To conduct the study, the research team took samples of sandy sediments with and without common eelgrass from a number of sites and placed them in a large tank capable of simulating waves.

The experiments demonstrated that the sand is eroded far less by waves when seagrass is growing in it.

“This is why it is even more important to preserve those seagrass meadows that still exist today and to replant seagrass in those places where it has disappeared, Dr Infantes added.

“In our research, we have made successful attempts to restore common eelgrass meadows on the Swedish west coast, but if such replanting efforts are to succeed, there is a need for detailed studies of the current status seabed environment.”

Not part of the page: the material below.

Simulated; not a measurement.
{"formula": "SmPdSb2", "space_group": "P4/nmm", "property": "phonon-limited electrical resistivity", "method": {"name": "Harmonic phonons and their coupling to the electrons by linear response in r²SCAN, without spin–orbit coupling, and then the Boltzmann equation, whose result our own script scales to the converged plasma energy", "program": "our DFT code", "known_error": "In our tests it gave 0.35 to 1.6 times the measured resistivities of 37 compounds, and typically 0.85 times, but no crystal in those tests has 4f moments."}, "notes": ["The mesh of phonons stands for a supercell 13 Å wide. The electrons' smearing of 0.4 eV, with which the phonons were calculated, can hide a weak charge-density wave. For the sums over the Fermi surface, the phonons and their coupling were interpolated onto a much denser mesh.", "The resistivity that is given without an axis is the inverse of the conductivity's mean over directions, the mean free path is a mean too, and the plasma energy a root mean square.", "The 4f moments of Sm, which would scatter the carriers too, are left out.", "In our tests on 20 superconductors, λ in r²SCAN was typically 1.5 times the value inferred from experiment.", "The remaining notes are on the crystal's structure and ground state.", "Sm is calculated as trivalent, with its 4f electrons held in the core, so their moment and levels are left out. Its PAW file is pslibrary's, regenerated with an added f projector that was set by agreement with VASP.", "The ground state's values with spin–orbit coupling are our DFT code's without it, plus the changes that VASP finds in r²SCAN, since our DFT code can't add it with our PAW files that hold 4f electrons in the core."], "caution": "Some of these results are doubtful; see the notes after them.", "structure": {"origin_choice": 2, "cell": {"a": 4.451, "c": 9.792}, "sites": [["Sm", "2c", 0.25, 0.25, 0.2491], ["Pd", "2a", 0.75, 0.25, 0], ["Sb", "2b", 0.75, 0.25, 0.5], ["Sb", "2c", 0.25, 0.25, 0.8458]], "relaxed_in": "r²SCAN", "starting_structure": "a calculated one from the Materials Project"}, "values": {"resistivity_300K_microohm_cm": 53, "resistivity_by_axis_300K_microohm_cm": {"a": 40, "c": 140}, "resistivity_rise_300K_percent_per_K": 0.34, "resistivity_77K_microohm_cm": 11, "resistivity_of_8nm_wire_along_best_of_three_axes_300K_microohm_cm": 57, "current_weighted_mean_free_path_300K_nm": 3.9, "drude_lifetime_300K_fs": 5.1, "electronic_thermal_conductivity_by_wiedemann_franz_300K_W_per_m_K": 14, "plasma_energy_eV": 4.3, "plasma_energy_by_axis_eV": {"a": 4.9, "c": 2.5}, "root_mean_square_fermi_speed_1e6_m_per_s": 0.54, "states_of_both_spins_at_fermi_level_per_eV_per_atom": 0.57, "electron_phonon_coupling_lambda": 0.81, "transport_electron_phonon_coupling": 0.79, "phonon_energy_below_which_half_of_the_transport_coupling_lies_meV": 9.4, "phonon_energy_below_which_half_of_the_resistivity_at_77K_lies_meV": 8.5}, "ground_state": {"method": "r²SCAN", "program": "our DFT code", "energy_above_hull_meV_per_atom": 37, "magnetic_order_without_4f_moments": "none"}, "notes_on_the_results": {"notes": ["In μΩ cm, the resistivity is 1207 times the transport coupling, λ_tr, over the square of the plasma energy in eV, times 0.99 for how fully 300 K excites the phonons, and times 1.02 for the rest: the current favours the states that scatter least, and the bands change within kT of the Fermi level. The rise with temperature and the value at 77 K are by Ziman's formula, which at 77 K lay 10 to 80% above the full Boltzmann equation in our tests.", "The wire is a square one along a, the best of three directions at right angles, whose walls scatter every electron diffusely. Wires in other directions may differ: in our two tests on cubic metals, they gave up to 7% more in NiAl, and about twice as much in ReO₃.", "The mean free path isn't scaled to the converged plasma energy, and its convergence with the mesh for the Fermi surface wasn't checked. With an eighth of the points on the mesh for the Fermi surface, the resistivity comes out within 1%, and the wire's differs by under 1%. The full mesh's density of states is within 3% of the converged one. The phonons' own mesh wasn't refined. At q = (0, 0, 0.5), q = (0.5, 0, 0.5) and q = (0.5, 0.5, 0.5) in the reciprocal axes of the cell that is given, where a distortion would double the primitive cell, the phonons are merely interpolated, so an instability there could be missed."]}, "run_times": {"this_property": ["Our DFT code, r²SCAN single point, 2 runs (8 atoms): 6 s (75 k-points) and 12 s (486 k-points) on 4 vCPUs (AMD EPYC).", "Our DFT code, r²SCAN relaxation (8 atoms, 196 k-points, 3 steps): 13 s on 4 vCPUs (AMD EPYC).", "Our DFT code, r²SCAN DFPT electron–phonon coupling with its ground state, Boltzmann resistivity and Eliashberg equations (8 atoms, 216 k-points, 8-point q-mesh, 4,096-point fine k- and q-mesh): 30 min on 60 vCPUs (Intel Xeon).", "Together these used 30 vCPU-hours."]}}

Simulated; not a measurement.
{"formula": "La3NbO7", "space_group": "Cmcm", "property": "dielectric response", "method": {"name": "r²SCAN perturbation theory, at 0 K", "program": "dft", "known_error": "In our tests against measurements, in r²SCAN, electronic permittivities under 5, in transition metals' compounds, were typically 10% off (4 crystals)."}, "notes": ["The indices and the reflectance, at normal incidence, hold well below the gap and above the vibrations, and the polarisability is by Clausius and Mossotti's relation. A single permittivity is a mean over directions, and the single index and the reflectance follow from the mean electronic permittivity. The principal indices are listed lowest first, and the birefringence is their spread.", "Tensors have x along a and y in the plane of a and b, and a Born tensor is that of the atom at its site's listed position, with a row for each direction of the field. An element's sites are numbered in the structure's order.", "The listed frequencies are harmonic, at Γ and transverse, with each degenerate set given once, and a negative one is imaginary. Stability away from Γ wasn't calculated.", "The remaining notes are on the crystal's structure and ground state.", "A measured crystal that otherwise matches it is reported with a distortion to a lower symmetry, which the calculated one lacks.", "In a wide-gap oxide of Ti, V, Nb, Ta, Mo or W, the gap in r²SCAN is typically 0 to 15% below the measured edge of absorption, by our tests."], "values": {"static_permittivity": null, "electronic_permittivity": 4.68, "ionic_permittivity": null, "refractive_index": 2.16, "principal_refractive_indices": [2.149, 2.167, 2.174], "birefringence": 0.025, "reflectance_below_the_gap": 0.135, "electronic_polarisability_Å3_per_formula_unit": 21.7, "static_permittivity_tensor": null, "electronic_permittivity_tensor": [[4.72, 0, 0], [0, 4.62, 0], [0, 0, 4.69]], "born_charges_e": [{"site": "La1", "mean": 4.16, "tensor": [[3.68, 0, 0], [0, 4.1, 0.1], [0, 0.27, 4.71]]}, {"site": "La2", "mean": 4.3, "tensor": [[4.83, 0.3, 0], [0.08, 4.08, 0], [0, 0, 3.98]]}, {"site": "Nb", "mean": 7.19, "tensor": [[6.75, 0, 0], [0, 7.14, 0.06], [0, -1.07, 7.67]]}, {"site": "O1", "mean": -3.03, "tensor": [[-1.88, 0, 0], [0, -1.52, 0], [0, 0, -5.7]]}, {"site": "O2", "mean": -2.84, "tensor": [[-2.91, 0, 0], [0.09, -3.03, 0], [0, 0, -2.58]]}, {"site": "O3", "mean": -2.81, "tensor": [[-3.09, 1.2, -0.2], [1.22, -2.95, 0.17], [-0.32, 0.17, -2.37]]}], "infrared_active_frequencies_cm-1": [-51, -30, 69, 84, 84, 120, 131, 136, 151, 185, 190, 199, 238, 258, 262, 269, 272, 299, 322, 340, 357, 396, 414, 423, 425, 429, 522, 528, 546], "permittivity_that_each_adds": null, "other_optical_frequencies_cm-1": [75, 84, 109, 115, 119, 123, 129, 162, 165, 170, 185, 228, 229, 236, 276, 294, 302, 303, 317, 345, 353, 365, 367, 399, 428, 435, 439, 441, 505, 517, 561, 602, 694, 809], "highest_polar_longitudinal_frequency_cm-1": 669}, "structure": {"cell": {"a": 11.194, "b": 7.56, "c": 7.785}, "sites": [["La", "4a", 0, 0, 0], ["La", "8g", 0.2257, 0.3004, 0.25], ["Nb", "4b", 0, 0.5, 0], ["O", "4c", 0, 0.435, 0.25], ["O", "8g", 0.1301, 0.0254, 0.25], ["O", "16h", 0.1244, 0.3149, 0.534]], "relaxed_in": "r²SCAN", "starting_structure": "a calculated one from the Materials Project"}, "ground_state": {"method": "r²SCAN", "program": "dft", "energy_above_hull_meV_per_atom": 0, "magnetic_order": "none"}, "notes_on_the_results": {"notes": ["The static permittivity is too unsure to count as a result. A vibration at Γ is imaginary, at 51i cm⁻¹, so in r²SCAN the crystal would distort, unless zero-point motion or heat holds it. The ions' response holds only at a minimum. Moving the atoms along the vibration at 51i cm⁻¹ would lower the space group to Cmc2_1. From the electrons and the real vibrations alone, the static permittivity would be 34.3 along a, 32.8 along b and 64.4 along c, with a mean of 43.8.", "The lowest optical vibration's kinetic energy is 76% La and 19% O, and the highest one's 100% O.", "By site, the lowest vibration's kinetic energy is 75% La1 and 18% O3.", "The structure's symmetry forbids piezoelectricity."]}, "run_times": {"this_property": ["r²SCAN DFPT Γ-point phonons, permittivity and Born charges with their ground state (22 atoms, 36 k-points, 192-point k-mesh for the field's response in a reduced basis): 7.5 min on 16 vCPUs (AMD EPYC)."]}}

According to the WWF seagrass is the world’s only flowering plant capable of living in seawater, and it can be “an incredible ally” in the race to tackle the climate crisis.

The plant can capture carbon up to 35 times faster than tropical rainforests and, even though it covers less than 1 per cent of the seafloor, it globally accounts for 10-18 per cent of total ocean carbon storage.

“In the UK, seagrass meadows also support biodiversity providing important nursery habitat for important commercial fish species, as well as habitat for two endangered seahorse species, an array of invertebrates, greater and lesser spotted dogfish, grey seals, octopus, and sand eels,” the organisation said.

The team said the next step will be to move out of the laboratory environment and take measurements of sand erosion on an exposed shoreline along the coast. Other factors such as currents, traffic on the water, and inflows from rivers can all affect erosion.

“It’s more complicated in the field, but we have created realistic storm waves in our experiments and the seagrass has clearly shown a protective effect against erosion. I think we will be able to demonstrate the similar effects in field tests,” said Dr Infantes.

The research is published in the journal Marine Ecology Progress Series.